_Problems and tasks_.
1. According to the text on fighting Cage and others, what does the writer suggest doing with Cage instead of fighting him?
2. List every person whose name is followed by a colon in the text on fighting Cage and others.

_Document section_.
________________

Cage: Don’t do it. DON’T. Even though you’ll probably win, the emotional toll it will have on you will be humongous. You’ll slap him, he’ll cry, you’ll cry, and your life will be much sadder knowing that you made Cage cry. I suggest a friendly hug instead!

Eastman: Do NOT. You will not survive. He will roundhouse kick you, bite off your nuts, feed you to the wild animals, and make soup with your bones. Attempting to fight him is a deathwish.

Ligeti: It really depends. If you wanted to brute force through the fight, sure! Go ahead, piece of cake! Fight him! But if you wanted to tire him out first, 8/10 times Ligeti wins. Way too mentally strong for the average fighter. Full of stamina. Don’t.

Messiaen: Bird people are sensitive. He fought in a war but i don’t think that’s important in this particular case, since he is a bird person. Just punch a bird, and then punch Messiaen when he’s crying on the ground! Easy win.

Penderecki: Do not fight him. I do not have a reason for this, it just seems like a bad idea.

________________

_Study material_.
Calculated properties

Compound	System	Method	Remark	Result
a shorted capacitor of polar (Pca21) Hf0.5Zr0.5O2 (111) between Si-ended CoSi2(111) electrodes	6 cation planes thick, ordered alloy, fluorite-type CoSi2 strained to fit the film, abrupt single-domain model, polarization counted from cubic fluorite	PBEsol on r²SCAN+rVV10 geometries	the same calculation in r2SCAN+rVV10 missed its lab check; includes any change in the interface's bonding	electron barrier change ΔΦn upon polarization switching (away from the electrode minus toward it) -0.04 eV
a shorted capacitor of polar (Pca21) Hf0.5Zr0.5O2 (001) between Pt(110) electrodes	8 cation planes thick, ordered alloy, fcc Pt strained to fit the film, abrupt single-domain model, polarization counted from cubic fluorite	TASK on r²SCAN+rVV10 geometries	the same calculation in r2SCAN+rVV10 missed its lab check; the electrode is strained by up to 5.7%; an electrode reconstructed; includes any change in the interface's bonding	electron barrier change ΔΦn upon polarization switching (away from the electrode minus toward it) -0.52 eV
a shorted capacitor of wurtzite Al0.67Sc0.33N (0001) between Pt(111) electrodes	8 cation planes thick, ordered alloy with zigzag chains of the rarer cation, at -1% biaxial strain, fcc Pt strained to fit the film, abrupt single-domain model	PBEsol with a finer k-mesh on r²SCAN+rVV10 geometries	the same calculation in r2SCAN+rVV10 missed its lab check; includes any change in the interface's bonding	electron barrier change ΔΦn upon polarization switching (away from the electrode minus toward it) -0.34 eV
tetragonal (P4mm) PbTiO3(001) sandwiched between short-circuited Pd(001) electrodes	16 cation planes thick, ending in TiO2 below and PbO above, fcc Pd strained to fit the film, abrupt single-domain model, at the top electrode	spin-polarized r²SCAN+rVV10 on geometries relaxed without spin	the same calculation in r2SCAN+rVV10 missed its lab check; carriers spilled into the film in r2SCAN+rVV10, so barriers and fields reflect a pinned band edge, not the interface; includes any change in the interface's bonding	electron barrier change ΔΦn upon polarization switching (away from the electrode minus toward it) 0.74 eV
wurtzite GaN(0001) film sandwiched between two Ta(110) electrodes under short-circuit boundary conditions	8 cation planes thick, bcc Ta strained to fit the film, single domain	r²SCAN+rVV10	this method missed its lab check; an interface reacted; carriers spilled into the film in r2SCAN+rVV10, so barriers and fields reflect a pinned band edge, not the interface; includes any change in the interface's bonding	electron barrier change ΔΦn upon polarization switching (away from the electrode minus toward it) -1.45 eV; change in electron Schottky barrier height on polarization reversal, scaled to a thick film (P away from minus toward the electrode) -1.37 eV; effective screening length λ_eff -0.045 Å
short-circuited capacitor of tetragonal P4mm BaTiO3(001) with Ir-terminated IrAl(001) electrodes	16 cation planes thick, ending in TiO2 below and BaO above, CsCl-type IrAl strained to fit the film, abrupt single-domain model, at the top electrode	RPBE on r²SCAN+rVV10 geometries	the same calculation in r2SCAN+rVV10 missed its lab check; the electrode is strained by up to 6.2%; a band edge may be pinned at the Fermi level; carriers spilled into the film in r2SCAN+rVV10, so barriers and fields reflect a pinned band edge, not the interface; includes any change in the interface's bonding	electron barrier change ΔΦn upon polarization switching (away from the electrode minus toward it) -0.88 eV
a shorted capacitor of polar (Pca21) HfO2 (001) between C-ended TaC(111) electrodes	8 cation planes thick, rock-salt TaC strained to fit the film, single domain, polarization counted from cubic fluorite	PBEsol with a finer k-mesh on r²SCAN+rVV10 geometries	the same calculation in r2SCAN+rVV10 missed its lab check; an electrode reconstructed; an interface reacted; includes any change in the interface's bonding	electron barrier change ΔΦn upon polarization switching (away from the electrode minus toward it) -0.40 eV
a shorted capacitor of polar (Pca21) Hf0.5Zr0.5O2 (001) between Ti-ended TiN(111) electrodes	8 cation planes thick, ordered alloy, rock-salt TiN strained to fit the film, abrupt single-domain model, polarization counted from cubic fluorite, with 1 O removed for each outermost cation at its top interface, at the top electrode	PBEsol on r²SCAN+rVV10 geometries	the same calculation in r2SCAN+rVV10 missed its lab check; a band edge is near the Fermi level in r2SCAN+rVV10, so carriers may spill into the film; includes any change in the interface's bonding	electron barrier change ΔΦn upon polarization switching (away from the electrode minus toward it) 0.72 eV
a shorted capacitor of polar (Pca21) ZrO2 (001) between Ti-ended TiN(111) electrodes	6 cation planes thick, rock-salt TiN strained to fit the film, abrupt single-domain model, polarization counted from cubic fluorite	spin-polarized r²SCAN+rVV10 on geometries relaxed without spin	the same calculation in r2SCAN+rVV10 missed its lab check; the film is so thin that its interfaces distort its middle; includes any change in the interface's bonding	electron barrier change ΔΦn upon polarization switching (away from the electrode minus toward it) 0.24 eV
a shorted capacitor of tetragonal (P4mm) PbTiO3 (001) between Ir-ended IrAl(001) electrodes	17 cation planes thick, ending in PbO, CsCl-type IrAl strained to fit the film, abrupt single-domain model	TASK on r²SCAN+rVV10 geometries	the same calculation in r2SCAN+rVV10 missed its lab check; the electrode is strained by up to 8.3%; sensitive to the k-mesh; includes any change in the interface's bonding	electron barrier change ΔΦn upon polarization switching (away from the electrode minus toward it) 0.10 eV
shorted metal-ferroelectric-metal structure of Pca2_1 HfO2(111) with W-terminated WN(0001) as top and bottom electrodes	6 cation planes thick, NiAs-type WN strained to fit the film, abrupt single-domain model, polarization counted from cubic fluorite	PBEsol with a finer k-mesh on r²SCAN+rVV10 geometries	the same calculation in r2SCAN+rVV10 missed its lab check; the electrode is strained by up to 5.0%; includes any change in the interface's bonding	electron barrier change ΔΦn upon polarization switching (away from the electrode minus toward it) -0.65 eV
shorted metal-ferroelectric-metal structure of Pca2_1 Hf0.5Zr0.5O2(001) with Mo(110) as top and bottom electrodes	8 cation planes thick, ordered alloy, bcc Mo strained to fit the film, abrupt single-domain model, polarization counted from cubic fluorite, with Ta in place of all the outermost cations and 1/2 O added for each outermost cation at its top interface, at the bottom electrode	PBEsol with a finer k-mesh on r²SCAN+rVV10 geometries	the same calculation in r2SCAN+rVV10 missed its lab check; includes any change in the interface's bonding	electron barrier change ΔΦn upon polarization switching (away from the electrode minus toward it) 0.16 eV
a shorted capacitor of polar (Pca21) ZrO2 (001) between N-ended MoN(0001) electrodes	8 cation planes thick, NiAs-type MoN strained to fit the film, abrupt single-domain model, polarization counted from cubic fluorite	PBEsol with a finer k-mesh on r²SCAN+rVV10 geometries	the same calculation in r2SCAN+rVV10 missed its lab check; the electrode is strained by up to 7.6%; an electrode reconstructed; includes any change in the interface's bonding	electron barrier change ΔΦn upon polarization switching (away from the electrode minus toward it) -1.34 eV
(0001)-oriented wurtzite Al0.67Sc0.33N between short-circuited tantalum-terminated TaC(111) electrodes	8 cation planes thick, ordered alloy with zigzag chains of the rarer cation, rock-salt TaC strained to fit the film, abrupt single-domain model	PBEsol with a finer k-mesh on r²SCAN+rVV10 geometries	the same calculation in r2SCAN+rVV10 missed its lab check; carriers spilled into the film in r2SCAN+rVV10, so barriers and fields reflect a pinned band edge, not the interface; includes any change in the interface's bonding	electron barrier change ΔΦn upon polarization switching (away from the electrode minus toward it) 1.13 eV
shorted metal-ferroelectric-metal structure of Pca2_1 HfO2(001) with Ti-terminated TiN(111) as top and bottom electrodes	8 cation planes thick, rock-salt TiN strained to fit the film, abrupt single-domain model, polarization counted from cubic fluorite	spin-polarized r²SCAN+rVV10 on geometries relaxed without spin	the same calculation in r2SCAN+rVV10 missed its lab check; includes any change in the interface's bonding	electron barrier change ΔΦn upon polarization switching (away from the electrode minus toward it) -0.02 eV
tetragonal-phase (P4mm) PbTiO3(001) with SrO-terminated SrRuO3(001) top and bottom contacts shorted together	17 cation planes thick, ending in TiO2, cubic perovskite SrRuO3 strained to fit the film, abrupt single-domain model	PBEsol on r²SCAN+rVV10 geometries	the same calculation in r2SCAN+rVV10 missed its lab check; sensitive to spin; carriers spilled into the film in r2SCAN+rVV10, so barriers and fields reflect a pinned band edge, not the interface; includes any change in the interface's bonding	electron barrier change ΔΦn upon polarization switching (away from the electrode minus toward it) 1.28 eV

________________

_Responses per task_.
1. A friendly hug.

2. Cage, Eastman, Ligeti, Messiaen, Penderecki